This is an exercise in the textbook "Algebra" by Mark Sepanski.
Let $z=n+mi \in \mathbb Z [i], z\ne 0$ and let $I=(z)$. This exercise shows that $|\mathbb Z [i]/I|=N(z)$.
- Let $d=(n,m)$. Show $\frac{N(z)}{d}\in I$.
- Choose $x,y\in \mathbb Z$ so that $nx+my=d$. Let $u=(y+ix)z$. Show that $u\in I$ with $\Im (u)=d$.

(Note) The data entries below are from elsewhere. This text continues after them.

{"formula": "Ti2Pd5", "sg": "P-1", "case": "neutral palladium vacancy (next to 9 Pd and 3 Ti), 28-site supercell, μ_Pd at the Pd-rich limit", "xc": "PET-MAD-S 1.6 (machine-learned potential)", "formation energy [eV]": 1.87}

DFT results

formula & symmetry & theory & result \\
\hline
CrSn2V3(PO4)6 & P1 & r2SCAN+U & electron effective mass m$_{e}$* (18° off the b-axis) 37 m_0; electron effective mass m$_{e}$* at 14° from the (001) normal 42 m_0 \\
UCsO$_{3}$F & P2$_{1}$/m, no. 11 & r²SCAN & b-axis electron effective mass 6.3 m_0 \\
TlHCO2 & Pnna & r²SCAN & electron effective mass along the a axis 0.40 m_0; b-axis electron effective mass 0.92 m_0; electron effective mass along the c axis 1.0 m_0 \\
C18H10Cl8CuF4N2S2 & P-1 & r2SCAN+rVV10 & electron effective mass along a direction 3° from [100] 11 m_0; electron m* at 13° relative to [111] 31 m_0 \\
barium metavanadate & P2$_{1}$/c, no. 14 & r²SCAN & b-axis electron effective mass 1.0 m_0; electron m* at 17° relative to [101] 6.7 m_0 \\
Sn(SH)I & C2/m & r2SCAN+rVV10 & electron effective mass along a direction 11° from [100] 0.19 m_0; b-axis electron effective mass 0.50 m_0; electron effective mass m$_{e}$* at 11° from the (001) normal 2.4 m_0 \\
Tl2Ag2ThTe4 & C2/m & r2SCAN+rVV10 & effective mass m$_{n}$* for electrons 7° away from the c axis 0.48 m_0; b-axis electron effective mass 0.50 m_0; effective electron mass at 7° to the a* axis 3.2 m_0 \\
C$_{11}$H$_{14}$ClNO$_{2}$ & P2$_{1}$, no. 4 & r2SCAN+rVV10 & b-axis electron effective mass 2.9 m_0; electron m* at 5° relative to [101] 12 m_0 \\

Computed values

rev-vdW-DF2 gives the reaction CH3CHCH* → CH3CHC* + H* on Al-terminated θ-CuAl2(001) (remark: this method missed its lab check) an activation barrier from the adsorbed reactant of 1.16 eV.
rev-vdW-DF2 gives the loss of one H atom from adsorbed AlH3Cl to the W(110) surface, leaving AlH2Cl* and H* (remark: this method missed its lab check) an activation barrier from the adsorbed reactant of 0.05 eV.
optB88-vdW//rev-vdW-DF2 predicts that CH3CN* dissociation to CH2CN* + H* on the NiSi(111) surface exposing both Ni and Si (remark: the same calculation in rev-vdW-DF2 missed its lab check) has an activation barrier from the adsorbed reactant of 1.18 eV and an energy of the transition state relative to the gas-phase reactant of -0.66 eV.
rev-vdW-DF2 predicts that the reaction CpH* → (Cp)* + H* on Rh(111) precovered with 7.9 CO per nm² (1.01 nm² cell) (remark: this method missed its lab check on clean surfaces' barriers) has an activation barrier from the adsorbed reactant of 0.25 eV, a reverse activation barrier from the separately adsorbed products of 0.73 eV and an energy of the transition state less that on the clean surface, both relative to the gas of 0.36 eV.
r²SCAN+rVV10//rev-vdW-DF2 gives the reaction CCHCHC(O)CHC* → CHCHC* + CCHCO* on Ru(10-15) (remark: the same calculation in rev-vdW-DF2 missed its lab check) an activation barrier from the adsorbed reactant of 0.56 eV.
optB88-vdW//rev-vdW-DF2 predicts that the loss of one N atom from adsorbed CH3C(O)2N to the Cu(111) surface, leaving CH3C(O)O* and N* (remark: the same calculation in rev-vdW-DF2 missed its lab check) has an activation barrier from the adsorbed reactant of 0.27 eV.
rev-vdW-DF2 predicts that chlorine loss from adsorbed SiH3Cl (SiH3Cl* → SiH3* + Cl*) on the Mo/Si-terminated (110) slab of tetragonal MoSi2 (remark: this method missed its lab check; it probably has a faster way to split) has an activation barrier from the adsorbed reactant of 0.12 eV and an energy of the transition state relative to the gas-phase reactant of -1.49 eV.
rev-vdW-DF2 predicts that the reaction SiH2I* → SiHI* + H* on Ru/Si-terminated CsCl-type RuSi(110) (remark: this method missed its lab check) has an activation barrier from the adsorbed reactant of 0.79 eV.
rev-vdW-DF2 gives the breakup of surface-bound CH3CCH3 into surface-bound CH3CCH2 and H fragments on (021)-oriented, Si-terminated C49 TiSi2 (crystal axes chosen so that a < c < b) (remark: this method missed its lab check) an activation barrier from the adsorbed reactant of 0.49 eV.
r²SCAN+rVV10//rev-vdW-DF2 gives AlH(ads) → Al(ads) + H(ads) on RuAl(100) (Al termination) (remark: the same calculation in rev-vdW-DF2 missed its lab check) an activation barrier from the adsorbed reactant of 0.93 eV.
optB88-vdW//rev-vdW-DF2 predicts that Al–amidinate cleavage in adsorbed [MeC(NMe)2]AlI yielding surface-bound AlI and MeC(NMe)2 fragments on Al/Ni-terminated NiAl(110) (Me-amd: N,N'-dimethylacetamidinate) (remark: the same calculation in rev-vdW-DF2 missed its lab check; only an estimate, as no saddle converged; the top lies below the separated reactants or products) has an activation barrier from the adsorbed reactant of 0.53 eV.
rev-vdW-DF2 predicts that the splitting of CH2NCH2* into CH2N* and CH2* on the NiSi2(111) surface with silicon as the outermost layer (remark: this method missed its lab check) has an activation barrier from the adsorbed reactant of 1.48 eV.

- Show that every coset $\mathbb Z[x]/I$ has a representative of the form $a+ib$ with $a\in [0, N(z)/d)$ and $b\in [0,d)$. Hint: Use part (2) and then (1).
- Suppose $(a+ib)+I= (a'+ib')+I$ with $a,a'\in [0, N(z)/d)$ and $b,b'\in [0,d)$. Show $b=b'$.

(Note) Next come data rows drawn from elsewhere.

orthorhombic cadmium lead magnesium oxide CdPbMg2O4 (space group #25); rev-vdW-DF2 (remark: doubtful); hole conductivity effective mass (directional harmonic mean) 2.019 m_0
δ-gallium monoselenide (space group #186), +3.6% shear strain between [11-20] and [0001]; rev-vdW-DF2; hole conductivity effective mass (directional harmonic mean) 0.191 m_0; ΔE vs. the undeformed cell 0.870 meV per atom; shearing stress 0.310 GPa [measured: GaSe (P63mc): hole mass 1.17 m_e (film, 3 layers, in the basal plane, room-temperature ARPES)]
KGaBr6 (space group P1), -3% uniaxial strain along [001]; GGA-PBEsol (remark: doubtful); hole conductivity effective mass (directional harmonic mean) 2.450 m_0
monoclinic C6H6S6 (space group #14), at 1.5 GPa; vdW-DF-cx; hole conductivity effective mass (directional harmonic mean) 4.350 m_0
tetragonal CdCs2GeTe4 (space group #121); r²SCAN; hole conductivity effective mass (directional harmonic mean) 0.575 m_0
orthorhombic AuC2N3 (space group #63); HSE06+D3(BJ) (remark: doubtful); hole conductivity effective mass (directional harmonic mean) 0.663 m_0
Hf2N2O (space group C2/m); r²SCAN; hole conductivity effective mass (directional harmonic mean) 0.946 m_0
HfPt2S2Se4 (space group Cm); TASK; hole conductivity effective mass (directional harmonic mean) 1.280 m_0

Formula & Space group & System & Theory & Cubic forces at classical thermal displacements percent of harmonic & Four phonon percent of heat carrying phonons scattering & Tunnelling percent of conductivity \\
\hline
MgGa2Te2Se2 & P1 & at 300 K & r2SCAN+rVV10 & 19 & 8 & 1 \\
orthorhombic indium vanadate & Pnc2, No. 30 & for T = 600 K & r2SCAN & 20 & 15 & 19 \\
hexagonal Na6MnO4 & P6_3mc, No. 186 & for T = 300 K & r2SCAN+U & 24 & 15 & 36 \\
Sr4Mn3O10 & Cmce & at 300 K & r2SCAN+U & 14 & 14 & 26 \\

Calculated properties

[PET-MAD-S 1.6 (machine-learned potential)] C3 Mo2 V2 [C2/m, #12]: heat of formation = -0.40 eV atom⁻¹
[HSE06 hybrid DFT] CdSbP [C2]: heat of formation = -0.07 eV atom⁻¹
[r2SCAN meta-GGA] TaNb2Mo5C8 [Pm]: heat of formation = -0.24 eV atom⁻¹
[HSE06 hybrid DFT] Br1 Cl3 Cs4 I4 Sn2 [C2/m, #12]: heat of formation = -1.47 eV atom⁻¹
[MS-PBEl] ZrNb4Mn5 [P4/mmm] (remark: doubtful: it includes the strain energy of another functional's geometry): heat of formation = -0.15 eV atom⁻¹
[PET-OMAD-S+D3(BJ) (machine-learned potential)] WMoS2Te2 [P2/m]: heat of formation = -0.54 eV atom⁻¹
[r2SCAN meta-GGA] Cd3 Mg2 S1 Se4 [R3m, #160]: heat of formation = -1.06 eV atom⁻¹
[MS-B86bl] L10 VRh: heat of formation = -0.43 eV atom⁻¹
[DFT (PBEsol)] Br3 I1 K2 [C2/m, #12]: heat of formation = -1.33 eV atom⁻¹
[rSCAN] Al5 Co3 Ni4 Ti2 [P4mm, #99] (remark: doubtful: it includes the strain energy of another functional's geometry): heat of formation = -0.55 eV atom⁻¹
[DFT (PBEsol)] LaMn2GeSi [I4mm]: heat of formation = -0.52 eV atom⁻¹
[MACE-MPA-0 (machine-learned potential)] Co3 Ni6 Pd1 [P21/m, #11]: heat of formation = 0.01 eV atom⁻¹
[DFT (PBEsol)] MnFeAlB2 [C2/m]: heat of formation = -0.46 eV atom⁻¹
[DFT (PBEsol)] C7 Nb2 Ta2 V3 [R-3m, #166]: heat of formation = -0.56 eV atom⁻¹
[SevenNet-l3i5 (machine-learned potential)] Mo1 Nb1 S3 Se1 [Cm, #8] (remark: doubtful: it includes the strain energy of another functional's geometry): heat of formation = -0.89 eV atom⁻¹
[DFT (PBEsol)] LaO2 [P-1]: heat of formation = -2.87 eV atom⁻¹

- Show that $I\cap\mathbb R= (N (z)/d)\mathbb Z$. Conclude that $a=a'$ and so each representative is unique.
I was able to prove parts 1,2,4. But I was unable to prove part (3) and $I\cap\mathbb R= (N (z)/d)\mathbb Z$.

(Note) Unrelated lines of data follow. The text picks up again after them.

Calculated properties

crystal & symmetry & case & method & remark & result & measured \\
\hline
MnVP2 & Pmc21, No. 26 & - & r²SCAN & - & mean atomic volume 13.9 A^3/atom & - \\
CdCu2GeTe2Se2 & C2, No. 5 & (100) face & HSE06, as a correction to r2SCAN+rVV10 & - & ionisation potential at the HSE06 level 5.03 eV; electron affinity χ of the lowest-energy surface calculated with HSE06 4.24 eV & - \\
Ga3Co4Ge & P4/mmm, No. 123 & (103) face & r²SCAN & - & vacuum work function 4.51 eV & - \\
Ba2V2O7 & P-1 & - & r2SCAN+U & - & theoretical smallest direct gap 3.97 eV; theoretical band gap in the presence of spin-orbit coupling 3.95 eV & band gap = 3.09 eV (powder, UV-visible absorption edge) \\
ZrV2O7 & Pa-3 & - & r2SCAN+U & - & mean atomic volume 17.7 A^3/atom & - \\
InPd7Si2 & I4/mmm, No. 139 & neutral silicon vacancy & r²SCAN & - & change in net spin moment caused by a single vacancy 0.00 Bohr magnetons & - \\
monoclinic copper germanium sulfide & - & - & r²SCAN & - & ε∞ (r2SCAN) 11.52 & - \\
Zn3AuCa4 & P4/mmm, No. 123 & - & r²SCAN & - & mean atomic volume 24.1 A^3/atom & - \\
Ru2LaB2 & Fddd, No. 70 & - & r²SCAN & - & mean atomic volume 15.1 A^3/atom & - \\
CdMg2Te3 & Cc, No. 9 & (010) face & band alignment (HSE06, as a correction to r2SCAN+rVV10) & - & height of the HSE06 conduction band edge above the water reduction level at pH 7 0.71 eV; band-edge overpotential for oxygen evolution χ(O₂) at pH 7 (HSE06) 0.93 eV; lesser of the H₂ and O₂ evolution margins in neutral water at the lowest-energy facet with the HSE06 hybrid functional 0.71 eV & - \\
In2TeS5 & P1 & - & derived from HSE06, and from the study of self-trapping (r2SCAN+rVV10, with the carrier's self-interaction removed), with any spin-orbit correction & - & theoretical band gap (including any spin-orbit correction) minus the self-trapped hole level depth 1.67 eV & - \\
S8O & Pca21 & - & r2SCAN+rVV10 & - & magnetization M 0.00 Bohr magnetons per atom & - \\
NbHfSrNaO6 & F-43m, No. 216 & (110) face & r²SCAN & - & surface energy γ 1.28 J m⁻² & - \\
Ge5Te6 & C2/m, No. 12 & neutral tellurium vacancy, Te-rich limit & r²SCAN & - & defect formation energy 0.55 eV & - \\
chalcopyrite CuInSe2 & I-42d & interstitial Li & a hydrogen-like model (on r2SCAN's band mass) & a hydrogen-like estimate & donor level below the CBM 0.00 eV; deepest defect energy level (above the VBM or below the CBM, whichever is closer) 0.00 eV & - \\
ZnPdTi4 & P4/mmm, No. 123 & (110) face & r²SCAN & - & surface energy γ 2.10 J m⁻² & - \\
Calculated properties

triclinic indium gallium arsenide (InGa2As3) [P1], neutral missing arsenic atom (site 3 of 4), calculated in a cell of 36 atoms by r2SCAN meta-GGA => average outward displacement of the defect's nearest neighbors -0.202 Å, largest host-atom relaxation distance 0.913 Å
tetragonal cadmium indium selenide (CdIn2Se4) [I-42m], neutral missing indium atom (site 2 of 2), calculated in a cell of 28 atoms by r2SCAN meta-GGA => average outward displacement of the defect's nearest neighbors -0.280 Å, largest host-atom relaxation distance 1.464 Å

EDIT: Here's my attempt of part $3$.
From part $2$, we can write $u=p+id$ where $p\in \mathbb Z$.
Let $b+ia \in \mathbb Z$. Then by division algorithm there exists integers $q_1, r_1$ satisfying $a=q_1d+r_1$.
Now, we can write $b+ ia = (b-q_1p)+ q_1 u + r_1i$.
By division algorithm, there exists integers $q_2 , r_2$ satisfying $b-q_1 p = q_2 N(z)/d +r_2$ where $r_2 \in [0, N(z)/d)$.
So we have $b+ia=(q_2 N(z)/d + q_1 u) + r_2 + r_1 i$. By part $(1)$ and $(2)$, we have $b+ia + I= (r_2 + ir_1) + I$
Is part $(5)$ correct? If $z=2+3i$, then $I \cap \mathbb R= 2\mathbb Z + 3 \mathbb Z = \mathbb Z$ which is different from $\mathbb 13 \mathbb Z$.
Am I making a mistake here? Is my proof of part $(3)$ correct?